Approval Voting and Incentives in Crowdsourcing
This addresses the challenge of improving label quality in crowdsourcing for machine learning, though it appears incremental as it builds on existing voting and incentive mechanisms.
The paper tackles the problem of low-quality crowdsourced labels due to non-expert workers, misaligned incentives, and restrictive interfaces by introducing approval voting and an incentive-compatible compensation mechanism, showing theoretical optimality and preliminary empirical validation on Amazon Mechanical Turk.

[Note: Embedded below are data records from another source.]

ML estimates for possibly hypothetical materials (not first-principles results):

Task: estimate the ML-r2SCAN+rVV10 with HSE06 band edges result for the Rh(111)/orthorhombic perovskite-type LaGaO3(010) interface.
Answer: n-type Schottky barrier height 3.08 eV

Q: What does ML-r2SCAN+rVV10 with HSE06 band edges give for the Au(111)/Mg-terminated cubic perovskite-type KMgF3(001) interface?
A: The n-type Schottky barrier height is 5.48 eV.

Q: What does ML-r2SCAN+rVV10 with HSE06 band edges give for the Cu3Au(111)/zabuyelite-type Li2CO3(001) interface?
A: The n-type Schottky barrier height is 4.20 eV.

Q: What does ML-r2SCAN+rVV10 with HSE06 band edges give for the Sr(111)/shcherbinaite-type V2O5(001) interface?
A: The n-type Schottky barrier height is 0.41 eV.

Task: estimate the ML-r2SCAN+rVV10 with HSE06 band edges result for the Tl(0001)/ilmenite-type MgTiO3(10−14) interface.
Answer: n-type Schottky barrier height 0.85 eV

Q: What does ML-r2SCAN+rVV10 with HSE06 band edges give for the W(110)/Ga2O3(010) (β-gallia type) interface?
A: The n-type Schottky barrier height is 0.57 eV.

Q: What does ML-r2SCAN+rVV10 with HSE06 band edges give for Ag(111) on SrMoO4(112) (scheelite structure)?
A: The n-type Schottky barrier height is 1.14 eV.

Q: What does ML-r2SCAN+rVV10 with HSE06 band edges give for the Sc(0001)/fluorite-type ThO2(111) interface?
A: The n-type Schottky barrier height is 1.27 eV.

Q: What does ML-r2SCAN+rVV10 with HSE06 band edges give for the Mo(110)/ZrO2(−111) (baddeleyite type) interface?
A: The n-type Schottky barrier height is 1.38 eV.

Task: estimate the ML-r2SCAN+rVV10 with HSE06 band edges result for the La(001)/fluorite-type CaF2(110) interface.
Answer: n-type Schottky barrier height 2.15 eV

Task: estimate the ML-r2SCAN+rVV10 with HSE06 band edges result for the RuAl(110)/β-NaFeO2-type MgSiN2(100) interface.
Answer: n-type Schottky barrier height 3.17 eV

Task: estimate the ML-r2SCAN+rVV10 with HSE06 band edges result for Pt(001) on YAlO3(010) (orthorhombic perovskite structure).
Answer: n-type Schottky barrier height 4.59 eV

Q: What does ML-r2SCAN+rVV10 with HSE06 band edges give for the Au(001)/rutile-type SnO2(110) interface?
A: The n-type Schottky barrier height is -0.04 eV.

Task: estimate the ML-r2SCAN+rVV10 with HSE06 band edges result for the Ag(111)/X1 oxyorthosilicate-type La2SiO5(−101) interface.
Answer: n-type Schottky barrier height 2.97 eV

Q: What does ML-r2SCAN+rVV10 with HSE06 band edges give for the Al(111)/Hf-terminated orthorhombic perovskite-type SrHfO3(010) interface?
A: The n-type Schottky barrier height is 1.73 eV.

Task: estimate the ML-r2SCAN+rVV10 with HSE06 band edges result for the Ti(0001)/pseudobrookite-type Ta3N5(110) interface.
Answer: n-type Schottky barrier height 0.25 eV

Q: What does ML-r2SCAN+rVV10 with HSE06 band edges give for the Sc(0001)/ilmenite-type ZnTiO3(10−14) interface?
A: The n-type Schottky barrier height is 0.81 eV.

Task: estimate the ML-r2SCAN+rVV10 with HSE06 band edges result for the NiAl(110)/spinel-type MgGa2O4(001) interface.
Answer: n-type Schottky barrier height 1.26 eV

Q: What does ML-r2SCAN+rVV10 with HSE06 band edges give for Li(110) on LiNbO3(11−20) (lithium niobate structure)?
A: The n-type Schottky barrier height is 0.40 eV.

Q: What does ML-r2SCAN+rVV10 with HSE06 band edges give for NiAl(110) on CaCO3(10−14) (calcite structure)?
A: The n-type Schottky barrier height is 3.44 eV.

Q: What does ML-r2SCAN+rVV10 with HSE06 band edges give for Co(0001) on WO3(001) (monoclinic tungsten trioxide structure)?
A: The n-type Schottky barrier height is 0.19 eV.

Q: What does ML-r2SCAN+rVV10 with HSE06 band edges give for the RuAl(110)/olivine-type BeAl2O4(100) interface?
A: The n-type Schottky barrier height is 5.03 eV.

Task: estimate the ML-r2SCAN+rVV10 with HSE06 band edges result for the Zn(0001)/scheelite-type CaWO4(001) interface.
Answer: n-type Schottky barrier height 1.05 eV

Q: What does ML-r2SCAN+rVV10 with HSE06 band edges give for Ir(001) on Ca-ended CaTiO3(010) (orthorhombic perovskite structure)?
A: The n-type Schottky barrier height is 1.22 eV.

Q: What does ML-DFT-r2SCAN give for tetragonal Zn₁₆Si₃Sn₃Pd₂ in No. 123?
A: The imaginary part of the interband dielectric function at 5 eV is 4.62.

Task: estimate the ML-r²SCAN+rVV10 result for monoclinic La₄MgFe₂ in No. 10.
Answer: cell volume per atom 28.6 Å3/atom

Q: What does ML-r²SCAN+rVV10 and r²SCAN give for orthorhombic Sr₃Hg₃As₂Cl₆ in No. 61?
A: The highest polar longitudinal optical phonon frequency is 281 cm⁻¹.

Q: What does ML-DFT-r2SCAN give for orthorhombic Ti₅Mo₂Fe in No. 55?
A: The cohesive energy (E_coh) is 4.98 eV per atom.

Task: estimate the ML-DFT-r2SCAN result for orthorhombic Ca₄NiSe₃ in No. 25.
Answer: 12 component of the elastic stiffness tensor in Voigt notation 28 GPa

Task: estimate the ML-DFT-HSE06 result for monoclinic KHSe₂O₆F₂ in No. 15.
Answer: sub-bandgap reflectance 0.0445

Task: estimate the ML-DFT-r2SCAN result for Sc4AuMo2In in I4/mmm.
Answer: largest on-site spin moment (sphere-integrated) 0.41 μB

Q: What does ML-DFT-r2SCAN give for YRh8In4 in I4/mmm?
A: The solar-weighted absorptance of an optically thick sample is 35.6 %.

Task: estimate the ML-r²SCAN+SOC result for orthorhombic LiNaThS₃ in No. 63.
Answer: r2SCAN+SOC band gap 2.98 eV

Task: estimate the ML-DFT-r2SCAN result for tetragonal CuNi₂NbS₄ in No. 111.
Answer: calculated density 4.23 g/cm3

Q: What does ML-DFT-r2SCAN give for orthorhombic Y₆MnRu₅ in No. 71?
A: The electrical resistivity times electron mean free path (ρ·λ) for transport along the best axis is 14.1 ×10⁻¹⁶ Ω m².

Q: What does ML-DFT-r2SCAN give for monoclinic Sr₂Ag₃VO₆ in No. 12?
A: The dE_g/dP is -3 meV/GPa.

Q: What does ML-DFT-r2SCAN give for a hexagonal Nb₃Te₄(112̄0) slab in No. 176?
A: The mean in-plane tensile surface stress is 0.92 N/m.

Task: estimate the ML-DFT-r2SCAN result for hexagonal Zr₃RhAl₃Si₂ in No. 189.
Answer: small-sphere absorption in water over the 700–1350 nm range 4.47 μm²/μm³

Task: estimate the ML-r²SCAN+rVV10 result for monoclinic PtInF₆ in No. 12.
Answer: universal elastic anisotropy index 7.2

Task: estimate the ML-r²SCAN+rVV10 result for tetragonal HgBeTe₂ in No. 122.
Answer: dE_g/dP 42 meV/GPa

Q: What does ML-DFT-r2SCAN give for orthorhombic ordered RaTe₀.₅S₀.₅ in No. 59?
A: The r2SCAN Eg w/o SOC is 2.20 eV.

Task: estimate the ML-r²SCAN+rVV10 result for monoclinic La₆P₃TeSe₂ in No. 12.
Answer: reflectance at a wavelength of 633 nm 15.2 %

Task: estimate the ML-DFT-r2SCAN result for the (101) surface of AgPS in Pnma.
Answer: estimated energy gap at the surface 0.12 eV

Task: estimate the ML-r²SCAN+SOC result for monoclinic CuBiMo₂O₈ in No. 15.
Answer: r2SCAN+SOC band gap 0.61 eV

Q: What does ML-r²SCAN+rVV10 give for La7SbAs5 in F222?
A: The solar-weighted absorptance of an optically thick sample is 64.4 %.

Q: What does ML-DFT-r2SCAN give for orthorhombic VPd₃Zn₂ in No. 67?
A: The spin polarisation P(EF) is 11 %.

Q: What does ML-r²SCAN+U give for orthorhombic TlV₈Co₈Bi₇O₄₀ in No. 19?
A: The magnon bandwidth is 8.3 meV.

Task: estimate the ML-DFT-r2SCAN result for cubic MnFe₄P₁₂ in No. 204.
Answer: unscreened intraband plasma energy 1.49 eV

Q: What does ML-DFT-r2SCAN give for monoclinic TiPd₆Ag in No. 8?
A: The ε2 at 633 nm is 33.1.

Task: estimate the ML-r²SCAN+U result for rhombohedral Ca₂SnVO₆ in No. 148.
Answer: E(next same-spin CB) − E(lowest CB) 0.04 eV

Task: estimate the ML-r²SCAN+U result for FeNi2VO6 in R-3c (at 300 K).
Answer: coherences' conductivity κC as a percentage of total lattice thermal conductivity 7.8

Q: What does ML-HSE06+SOC give for a Hg₀.₀₆₂₅Mg₀.₉₃₇₅S₀.₆₈₇₅Se₀.₃₁₂₅/Zn₀.₂₅Cd₀.₂₅Mg₀.₅S heterostructure grown on Ge(110)?
A: The estimated band gap of Hg₀.₀₆₂₅Mg₀.₉₃₇₅S₀.₆₈₇₅Se₀.₃₁₂₅ is 3.41 eV.

Q: What does ML-DFT-r2SCAN give for LuNi2Si in Pnma?
A: The 44 component of the elastic stiffness tensor in Voigt notation is 77.7 GPa.

Q: What does ML-r²SCAN shifted to the HSE06 gap give for Na3Ag5F8 in R-3m?
A: The Abbe value is 27.3.

Task: estimate the ML-DFT-r2SCAN result for tetragonal ScIn₃Ag₈Se₄ in No. 129.
Answer: 44 component of the elastic stiffness tensor in Voigt notation 15.2 GPa

Q: What does ML-DFT-r2SCAN give for an orthorhombic Ti₅Si₄(100) slab in No. 62?
A: The mean in-plane tensile surface stress is 1.30 N/m.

The growing need for labeled training data has made crowdsourcing an important part of machine learning. The quality of crowdsourced labels is, however, adversely affected by three factors: (1) the workers are not experts; (2) the incentives of the workers are not aligned with those of the requesters; and (3) the interface does not allow workers to convey their knowledge accurately, by forcing them to make a single choice among a set of options. In this paper, we address these issues by introducing approval voting to utilize the expertise of workers who have partial knowledge of the true answer, and coupling it with a ("strictly proper") incentive-compatible compensation mechanism. We show rigorous theoretical guarantees of optimality of our mechanism together with a simple axiomatic characterization. We also conduct preliminary empirical studies on Amazon Mechanical Turk which validate our approach.